The brapp of the Innu's snowmobile faded. I heard more shots in the distance. Now I heard the labored breathing of the animal dying at my feet. I looked straight down into its eye. The eye looked back at me, still wild with fear. Then the eye followed me as I kneeled down next to it.
I squatted by the animal. I knew I'd be adding fear, not peace, if I touched it for comfort. This outcome from a single bullet. Life's fragility was in sharp focus. My camera was useless to capture that. I just sat, listening to the raspy breath. I watched the animal try to lift its head. My own breath catching in the cold air as days of emotion washed over.
After 10 minutes of squatting there, the breathing had stopped and the black eye stared at the grey sky.
The Innu came back and sliced the animal from its anus to its ziphoid. Warm organs spilled onto the snow. In the bitter cold, the Innu sliced the organs from the carcass, eventually cutting the heart from the animal. He held the heart up for me to see and explained in bits of English that the Caribou heart was important. It looked large and powerful in his hands. I noticed the crude English word “love” tattooed on the Innu's arm above his bloody hands.
I too love. I love wild places. Wild animals. Caribou. I love the world for all of its interconnectivity, richness and diversity. I was here to cover a Innu hunt and I was lost, conflicted, and more and more, profoundly sad.
The Innu tucked the heart back into the gutted carcass, tied the animal with the others to drag from the snow mobile, and we sped back towards camp. At camp, the animals were piled with the hundreds of others killed during the hunt.
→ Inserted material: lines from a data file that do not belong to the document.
| Compound | Symmetry | Theory | Remark | ΔE_mix vs. P6322 SiO₂ and P6322 GeO₂ [meV/atom] |
|---|---|---|---|---|
| ordered Si₀.₅Ge₀.₅O₂ | P6₃ | r2SCANh | doubtful: it includes the strain energy of another functional's geometry | 9.908 |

First-principles data

compound & space group & case & functional & formation energy in the +1 charge state with the Fermi level at the valence band maximum [eV] & formation energy in the 0 charge state with the Fermi level at the valence band maximum [eV] & formation energy in the -1 charge state with the Fermi level at the valence band maximum [eV] \\
\hline
MgZnSe2 & R3m & Nd on Zn's site, in the growth that favours it most & r2SCAN+rVV10 with HSE06 band edges & -0.31 & 2.42 & 5.58 \\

Cd3Zn4S7 [R3m] / r²SCAN / electron effective mass m* 0.18 mₑ
Ba2SbCl [R-3m] / rSCAN / electron effective mass m* 0.43 mₑ
NaTl2TaO4 [Cm] / PBEsol (remark: doubtful) / electron effective mass m* 0.61 mₑ
GaCsRbF$_5$ [Pmmm, no. 47] / PBEsol+D3 / electron effective mass m* 0.58 mₑ
KCsTe [P4/nmm, no. 129] / LDA / electron effective mass m* 0.24 mₑ
SnB$_2$ZrS$_3$O$_3$ [P1, no. 1] / PBEsol / electron effective mass m* 1.40 mₑ
Sr2AlGeP [P21/m] / HSE06 / electron effective mass m* 0.38 mₑ
InGa2P2As [Imm2] / r²SCAN / electron effective mass m* 0.09 mₑ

Calculated properties

Compound	Case	Theory	Remark	Result
aqueous oxidation of the Si-C bond of Si(OH)3-CH2SiH3 (a cluster model of SiC or SiCO) by H2O2 with F⁻	extra explicit H2O: 3, etchant: 1 M and preassociated, oxidation: multistep	ωB97M-V/SMD//B3LYP-D4	this method missed its lab check; in ωB97M-V/SMD it lies below a neighboring minimum, so is no barrier from that side	ΔG_TS1 referenced to the separate reactants (Si–O bond making and H transfer, T = 25 °C) 64.6 kJ mol⁻¹
reaction Co(Me-amd)2(g) + Al(CH3)3(g) → CoAl(s) + 2 CH3CN(g) + 5/2 C2H4(g) + 2 HCN(g) + 9/2 H2(g)	Me-amd: N,N'-dimethylacetamidinate	ωB97M(2) with measured sublimation enthalpies and rev-vdW-DF2's formation energy of the solid	the same calculation in ωB97M-V missed its lab check	reaction enthalpy at 298 K 3.92 eV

Calculated properties

With r2SCAN+rVV10, we obtain for Li4RhH5 (I4/m) a bulk modulus B of 52 GPa. With r2SCAN, we obtain for TbNi4B (P6/mmm) a bulk modulus B of 175 GPa. Calculations on CmSiO$_4$ (No. 141) with r2SCAN yield a bulk modulus B of 144 GPa. Calculations on In$_3$Si$_4$S$_3$ (No. 164) with r2SCAN+rVV10 yield a bulk modulus B of 42 GPa. Calculations on BaTe$_4$ (No. 14) with r2SCAN yield a bulk modulus B of 24 GPa. With r2SCAN+rVV10, we obtain for RaZn3O4 (P3121) a bulk modulus B of 118 GPa. With r2SCAN+rVV10, we obtain for Na$_2$AgSb (No. 63) a bulk modulus B of 28 GPa. With r2SCAN, we obtain for Rb$_2$Cu$_2$HfTe$_4$ (No. 132) a bulk modulus B of 25 GPa. Calculations on CdSe$_2$ (No. 61) with r2SCAN+rVV10 yield a bulk modulus B of 58 GPa. With r2SCAN, we obtain for Hf$_2$Al$_4$C$_5$ (No. 166) a bulk modulus B of 198 GPa. With r2SCAN+rVV10, we obtain for Ag$_2$MgSn$_2$Cl$_8$ (No. 2) a bulk modulus B of 26 GPa. Calculations on ScGeTe (No. 129) with r2SCAN+rVV10 yield a bulk modulus B of 71 GPa.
DFT results

r2SCAN+rVV10 gives TaPd2Te3 (space group P2_1/m) a mean Bader charge (Pd) of -0.37 e, a mean Bader charge (Ta) of 1.45 e and a mean Bader charge (Te) of -0.24 e.
DFT (r2SCAN) gives FrZn2HP2O8 (space group Cmce) a mean Bader charge (Fr) of 0.94 e, a mean Bader charge (Zn) of 1.41 e, a mean Bader charge (H) of 0.66 e, a mean Bader charge (P) of 3.87 e and a mean Bader charge (O) of -1.52 e.
DFT (r2SCAN) gives Nb2P5 (space group Pnma) a mean Bader charge (Nb) of 1.42 e and a mean Bader charge (P) of -0.57 e.
DFT (r2SCAN) predicts that Hf2AlSi3 (space group Amm2) has a mean Bader charge (Hf) of 1.32 e, a mean Bader charge (Al) of 0.93 e and a mean Bader charge (Si) of -1.19 e.
DFT (r2SCAN) gives CaPd4Sb2 (space group P4_2/mnm) a mean Bader charge (Ca) of 1.43 e, a mean Bader charge (Pd) of -0.37 e and a mean Bader charge (Sb) of 0.03 e.
r2SCAN+U predicts that FeRhSbO6 (space group P-31c) has a mean Bader charge (Fe) of 1.99 e, a mean Bader charge (Rh) of 1.63 e, a mean Bader charge (Sb) of 3.03 e and a mean Bader charge (O) of -1.11 e.
DFT (r2SCAN) predicts that Ti3Mn2Co (space group P4/mmm) has a mean Bader charge (Ti) of 1.20 e, a mean Bader charge (Mn) of -1.14 e and a mean Bader charge (Co) of -1.30 e.
r2SCAN+rVV10 predicts that K2Ge3Te5 (space group C2/m) has a mean Bader charge (K) of 0.80 e, a mean Bader charge (Ge) of 0.43 e and a mean Bader charge (Te) of -0.58 e.
r2SCAN+rVV10 predicts that Rb3SiPo3 (space group C2/m) has a mean Bader charge (Rb) of 0.77 e, a mean Bader charge (Si) of 0.40 e and a mean Bader charge (Po) of -0.90 e.
r2SCAN+U+rVV10 gives Rb4MnBr6 (space group R-3c) a mean Bader charge (Rb) of 0.84 e, a mean Bader charge (Mn) of 1.35 e and a mean Bader charge (Br) of -0.79 e.
DFT (r2SCAN) predicts that NiTi3Te6 (space group R-3) has a mean Bader charge (Ni) of 0.27 e, a mean Bader charge (Ti) of 1.45 e and a mean Bader charge (Te) of -0.77 e.
DFT (r2SCAN) gives K2Li2SiO4 (space group P-1) a mean Bader charge (K) of 0.84 e, a mean Bader charge (Li) of 0.88 e, a mean Bader charge (Si) of 3.28 e and a mean Bader charge (O) of -1.68 e.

In Labrador, the Innu are told that they cannot hunt the Caribou. But the Caribou are central to the Innu culture. Hydroelectric projects, logging and mining have claimed Innu land across the Boreal forests, and the Innu have retreated to impoverished towns. Their land is being lost along with their language and culture. Across the globe we see indigenous cultures facing the same challenges. When we lose these cultures, we lose irreplaceable knowledge, wisdom, richness and wonder. The speed of this loss is staggering when we look at it historically. We are speeding at a rate we've never experienced towards a destination uncertain at best.
This was a protest hunt. It was an opportunity for the Innu to exercise what they feel is their right to their land. It was a chance for their people to build community, sustain their culture. But it was only a gesture. By the time that the animals were distributed to all of the Innu in the towns, the people would be lucky to have a few Caribou meals. Just decades ago, the animal was a staple.
That night the elder of the Matimekush Innu made the first slaughter of a Caribou. She carefully carved out each piece of the animal, demonstrating how everything was used. The cheek flesh, the marrow, the kidney, liver, and the brain, the hide, and the bones. Speaking only the Innu language, she explained through an interpretor that she wanted to show the youth how to properly care for a dead Caribou. But I did not see the youth at the camp watching. Tears blurred the images through my viewfinder as I thought of the piles of carcasses yet to slaughter and all of the loss for the Innu.